David Schraub makes an interesting remark over at The Debate Link, which I think is wrong in principle. Hopefully he will point out where he thinks I am wrong. He writes:
Can I just highlight this statement, by the way? “Perhaps our dissenting colleague believes that one can condemn homosexuality without condemning homosexuals. If so, he is wrong.” That is very powerful language–rare to see in a Court opinion. It also is absolutely right, and in many ways the crux of the analysis Reinhardt is making. This line of reasoning may be uncomfortable for many, but I think that they are the ones who should be doing some soul-searching if they can’t find a meaningful distinction between anti-gay and anti-Semitic or racist speech (see below).
The crux of this is the categorical statement that one “cannot condemn an act X without condemning the actor”. J. Reinhardt (and a consenting Mr Schraub) it seems are at odds with and dissenting with basic canonical Christian doctrine. So that leaves us with three possibilities,
- J. Rienhardt and Mr Schraub are wrong and that a statement about an action X can be made without condemnation of the actor.
- Their statement is right and Christian theolgians are all wrong
- Or of course, I am wrong and misunderstand both J. Rienhardt and Christian theology.
One of the essential doctrines we are taught common to Christian ethics is the teaching “love the sinner, hate the sin”, which means one must explicitly do the opposite as inferred by the statement, that is to put it in parallel form to the above, “one is to condemn the act X but cherish the actor.” Thus I’m going to assume that #3 is not the case (my misreading of Christian teaching). So it seems that the Christians are exhorted by their teachers (and preachers) to do what Mr Schraub and J. Reinhardt claim is impossible. If Mr Schraub is right, and this is the crux of J. Reinhardt’s analysis then … somebody is wrong and that error might be an important point.
What is it that informs the Christian logician that his statement condemn + love is tenable, when condemn => condemn is unavoidable. How might a Chrisitan logically condemn a sin without condemning the sinner. Well, the axiom which makes this possible is that the Christian believes that all are so condemned in the same manner. Thus the condemnation assumed by J. Reinhardt and Mr Schraub is avoided in that the condemnation does not single the actor out but merely classifies the individidual as belonging to the category of mortal human, which to say the least is not a very elite group. So the result is that J. Reinhardt and Mr Schraub are right unless one assumes that the condemnation applied is universally applicable to all and therefore not condemnation per se, in that the condemnation amounts to saying that I condemn the act X and therefore the actor is like me, in that he/she does things which I condemn.

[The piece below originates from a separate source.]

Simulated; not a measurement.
{"formula": "Ni2TeO6", "space_group": "P4_2/mnm", "property": "orbital make-up of the electronic states", "method": {"name": "r²SCAN+U (U = 2.4 eV on Ni), with Löwdin's projections of the states", "program": "our DFT code", "known_error": "In our tests on eleven compounds of Cr to Ni, VASP's U, which acts on other orbitals than our DFT code's, gave the d states 1 to 9 points more of the valence edge, in one made the lowest empty state another band's, and moved the d states' centre up by up to 0.4 eV and the anion's p down by up to 0.6 in the five where those were compared, while another choice of orbitals often changes a share by 10 to 60% of itself."}, "notes": ["Our DFT code projects the states on free atoms' orbitals, made orthogonal by Löwdin's method, and our own script averages over energy, so counts and shares are approximate.", "A shell's centre is the mean energy of the middle 80% of its filled states, over all its element's atoms, and its marks are the means around their 10% and 90% points. Its count includes its share of the bonds, so a formally empty shell has one too.", "What a shell has below the lowest energy that is counted, as in the 2s bands of N, O and F, is left out, so its count can be short.", "Energies are from the Fermi level, and states are counted down to −12 eV, or −17 for Te 5s. A shell may have gaps between its marks, so its centre is a mean and needn't be a level. Weight in a distant band can pull a mark far out, and the centre too.", "The U lowers the filled states of the shell that it acts on and raises the empty ones, so these figures depend on its size.", "Densities of states are of both spins, and are converged to about 5%, except beside narrow peaks and in dips. Those at the Fermi level are averaged over about 0.1 eV, so beside a steep edge they take in its tail.", "The rest of the states lies in shells that aren't named, such as most elements' outer s, or in no orbital, as between the atoms. Most metals' empty p shells aren't projected on, so their neighbours' counts and shares take in part of that weight.", "These states are calculated without spin–orbit coupling, which would split Te 5p.", "The remaining notes are on the crystal's structure and ground state.", "r²SCAN+U can choose the wrong magnetic order, or give one to a crystal that really has none."], "caution": "The crystal's structure or ground state is in some doubt; see the notes after the results.", "values": {"filled_shells": {"Ni 3d": {"electrons_per_atom": 8.0, "centre_eV": -3.4, "lower_mark_eV": -5.8, "upper_mark_eV": -1.2}, "Te 5s": {"electrons_per_atom": 0.7, "centre_eV": -10.21, "lower_mark_eV": -10.5, "upper_mark_eV": -6.8}, "Te 5p": {"electrons_per_atom": 1.2, "centre_eV": -6.0, "lower_mark_eV": -7.3, "upper_mark_eV": -2.8}, "O 2p": {"electrons_per_atom": 5.0, "centre_eV": -3.3, "lower_mark_eV": -6.7, "upper_mark_eV": -0.8}}, "states_at_the_fermi_level_per_eV_per_atom": 0.17, "mean_states_per_eV_per_atom_in_ranges_from_the_fermi_level": {"−1.5 to 0 eV": 0.79, "−0.3 to 0 eV": 0.27, "0 to 0.3 eV": 0.14, "0 to 1.5 eV": 0.15}, "shares_at_the_fermi_level_percent": {"O 2p": 64, "Ni 3d": 31, "Te 5p": 1, "the rest": 4}, "states_at_the_fermi_level_per_eV_per_atom_of_its_element": {"Ni 3d": 0.23, "Te 5s": 0.001, "Te 5p": 0.014, "O 2p": 0.16}}, "structure": {"cell": {"a": 4.527, "c": 8.891}, "sites": [["Ni", "4e", 0, 0, 0.3334], ["Te", "2a", 0, 0, 0], ["O", "4f", 0.3047, 0.3047, 0], ["O", "8j", 0.3086, 0.3086, 0.3329]], "relaxed_in": "r²SCAN+U (U = 2.4 eV on Ni)", "starting_structure": "a guess, made by putting other elements into another crystal's structure, and relaxing or resizing it with learned potentials"}, "ground_state": {"method": "r²SCAN+U", "program": "our DFT code", "energy_above_hull_meV_per_atom": 69, "magnetic_order": "ferromagnetic", "kind_of_order_is_decided_in_this_method": false}, "notes_on_the_results": {"notes": ["Within 1.5 eV of the Fermi level the density of states, per eV and atom and averaged over about 0.1 eV, is highest (1.24) at −1.30 eV. It stays above half of that from −1.48 to −0.38 eV. Within 1.5 eV of the Fermi level it is lowest (0.000) at the upper end of that range.", "The remaining notes are on the crystal's structure and ground state.", "The magnetic order is undecided, since the lowest states are too close to rank with confidence.", "The electrons with a U may settle in several states, and this is the lowest that a search found in this cell.", "The crystal comes out as a metal with its U, which suits insulators: a U favours moments, and an order of charges or orbitals that would open a gap can be missed."]}, "run_times": {"this_property": ["Our DFT code, r²SCAN+U single point with density of states (18 atoms, 256 k-points, 1,800-point k-mesh for the density of states, spin-polarised): 93 s on 16 vCPUs (Intel Xeon)."]}}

For the Christian there is some confusion in this particular clash of worldviews. On the one hand, we have groups of people participating and celebrating actions which are viewed by (many or some) Christians are sinful. The confusion arises in wondering why individuals choose to celebrate such actions. How, in the public square, to confront such activities and celebrations is something Chrsitians are enjoined (by their love for the actors/celebrants) to do. How to do that in a loving fashion is the challenge. But I think it is clear that the syllogism proposed by these two legal scholars is wrong and the theologians win this hand. How that impacts our the legal case I will not presume to muse … but that might be an interesting question better handled by the gentlemen at, say, Mirror of Justice. It is likely that in the syllogism is wrong (one can condemn X without condemning the actor) but that in the case in question this was not done and that the actor was condemned alongside the action.
Finally, I’ll close with a comment on the particular case at hand. I think it the actions of the student are not particularly well in line with a Chrisitian approach to the issue at hand. While I myself am not versed in the teachings on homosexuality in the Church and Scripture so I cannot comment in any useful way on whether homosexuality is sinful/shameful or not. But, it would seem to me if a person did feel that homosexuality is a sin, then the slogan on a T-shirt “Homosexuality is Shameful” would better be replaced with the two phrases “Homosexuality is Sinful” and “I am Sinful”, which at the very least would confuse the reader as to what the person was trying to say and engender some level of discourse on the topic. While it is well known that satire and humor can be a more effective weapon in brining a message across than many other more confrontational approaches, I am partial myself to obfuscation and confusion as a method of getting people to think new thoughts.